Chambers Kitchen (Minneapolis, MN)
Individual chocolate cakes with molten centers: one could have a worse legacy in the culinary landscape of America. This singular inspiration from Jean-Georges Vongerichten has been released into the wild, resulting in over 20,000 Google hits for the recipe and frozen cakes to microwave at home.
Jean-Georges is a master chef. His namesake restaurant in New York is a foodie pilgrimage. His other properties are also destinations. And given the current instability of the Twin Cities’ restaurant scene, at least at the high end, we are pleased to have his hand in at the Chambers Kitchen.
In the basement of the Chambers Hotel in downtown Minneapolis, Chambers Kitchen is the hot new dining room, with plenty of modern art, modern attitude and modern cooking.
The menu is Asian-influenced, and most dishes offer a bit of spice. This is not spicy food, though; the heat is deftly worked in as a sublime bottom note to the overall flavor complexity. Our spice-sensitive friends loved the food, and so did we.

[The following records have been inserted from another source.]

Simulation summary

crystal; space group; system; functional; remark; result
monoclinic Mo4SSe6Te; Pm; neutral Mo vacancy (V_Mo) (site 4 of 4), 24-atom supercell, elemental reference states; DFT (LDA); doubtful: it includes the strain energy of another functional's geometry; defect formation enthalpy ΔH_f 5.07 eV
monoclinic V2IrCoGe2 (vanadium iridium cobalt germanide); Pm; Ru incorporated on the Ir sublattice (Ru_Ir) (site 3 of 4), site fraction 1/8; DFT-r2SCAN; -; "unit-cell edge length a 6.922 angstrom; cell parameter along the b axis 3.973 angstrom; c-axis length 13.24 angstrom; mean distance between the dopant and its 8 nearest neighbours 2.472 angstrom; relative variation of the volume per atom -0.087 %"
cubic CaPtP (calcium platinum phosphide); P213; neutral N interstitial defect (N_i), 24-atom supercell, elemental reference states; mBEEF; doubtful: it includes the strain energy of another functional's geometry; defect formation enthalpy ΔH_f 0.70 eV
trigonal Y3GeTe2; P-3m1; -; DFT (LDA); -; density of states within about 0.2 eV of the Fermi energy 0.339 states/eV per atom
Sc2S2Se; Immm; P substituting for Se, 1 in 7; B1WC; doubtful: differences from other cells or methods may come from unequal k-meshes, smearings or other settings; largest on-site spin moment 0.324 μB
W2NCl8; P-1; Br substituting for Cl (site 4 of 4), 1 in 24; DFT-r2SCAN; -; density of states within about 0.4 eV of the Fermi energy 0.506 states/eV per atom
orthorhombic intermetallic HfZr5In8; Cmmm; -; DFT-r2SCAN; -; E_form -0.23 eV/atom
cubic intermetallic TaNbW2; F-43m; -; HISS; -; K_0 269 GPa
orthorhombic ScPtGe (scandium platinum germanide); Pnma; (001) surface, 7.4 Å thick layer; r2SCAN+SOC; doubtful: it includes the strain energy of another functional's geometry; E_surf 1.74 J/m^2
zinc-blende ZnS; -; Rh incorporated on the Zn sublattice (Rh_Zn), with 3.7% rhodium; DFT (LDA); -; "net spin magnetization integrated over the cell 3 μB; largest on-site spin moment 1.732 μB"
monoclinic HfTa4C3N; Cm; -; PET-OMAD-S (machine-learned potential); -; "Voigt–Reuss–Hill shear modulus 130.8 GPa; VRH Young's modulus 334.0 GPa; maximum phonon frequency at Γ (simulation cell) 681.8 cm⁻¹; ΔH_mix relative to HfTa4N4 (I4/m) and HfTa4C4 (I4/m) 3.826 meV atom⁻¹; ν_H 0.277; isotropic aggregate V_P 5.395 km/s"
monoclinic CsBiO2 (cesium bismuth oxide); C2/c; neutral Bi vacancy (V_Bi), supercell of 32 atoms; DFT-r2SCAN; -; "net spin magnetization integrated over the cell 1 μB; largest on-site spin moment 0.283 μB"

A couple of perfect dishes from the tasting menu: slabs of king oyster mushrooms and slices of avocado with chile oil and lime. The flavors and textures were earthy and smooth but perfectly accented by the lime and a bit of heat. Sounds simple, and it is, but it is also fabulous. And shrimp wrapped in bacon is a marvelous combination, but spiced with barely hot cumin, honey, and passion fruit mustard, the classic pairing is more pungent, sweet, and hot. Everyone swooned with joy over this dish.
Almost as good was the mahi-mahi with Malaysian chile sauce. The heat of the sauce was balanced with Thai basil and diced celery, and the whole dish had a remarkably complex flavor, given the simple ingredients.
The only clunker we found was the duck à l’orange. The garnish of crystallized ginger and pear clashed badly with the kohlrabi puree. It was startling. The other dishes were spot on, and this one was all over the place.
Which brings us to dessert. Yes, there’s a dessert menu, but we recommend ordering the dessert tasting. In fact, you can eat somewhere else and then go to Chambers Kitchen; they take dessert reservations after 9:30 p.m.
And then desserts will rain down on your table. Caramelized banana cake. Passion fruit soufflé. Crème fraiche cheesecake with kumquat marmalade. The famed liquid-center chocolate cake. And the sorbets: blood orange, condensed milk, raspberry chili, lemongrass and more, each in its own small container. Pass them around. Fight over your favorites. There isn’t a better dessert course in the Twin Cities.
None of this is cheap. Appetizers are $7–$14, and entrees are $18–$34. The seven-course tasting menu with the dessert tasting (we recommend this tour through the restaurant’s repertoire) is $85, $130 with the wine pairing. Desserts are $7; the tasting menu is $10 per person. Add wine, and you’re easily spending $100 per person.
Chambers Kitchen feels like a New York transplant. Sure, the young dressed-in-black waiters could do better to radiate a little Midwestern charm, but they’re neither pretentious nor unwelcoming. They clearly want you to have a good meal, and based on everything we’ve tried, you definitely will.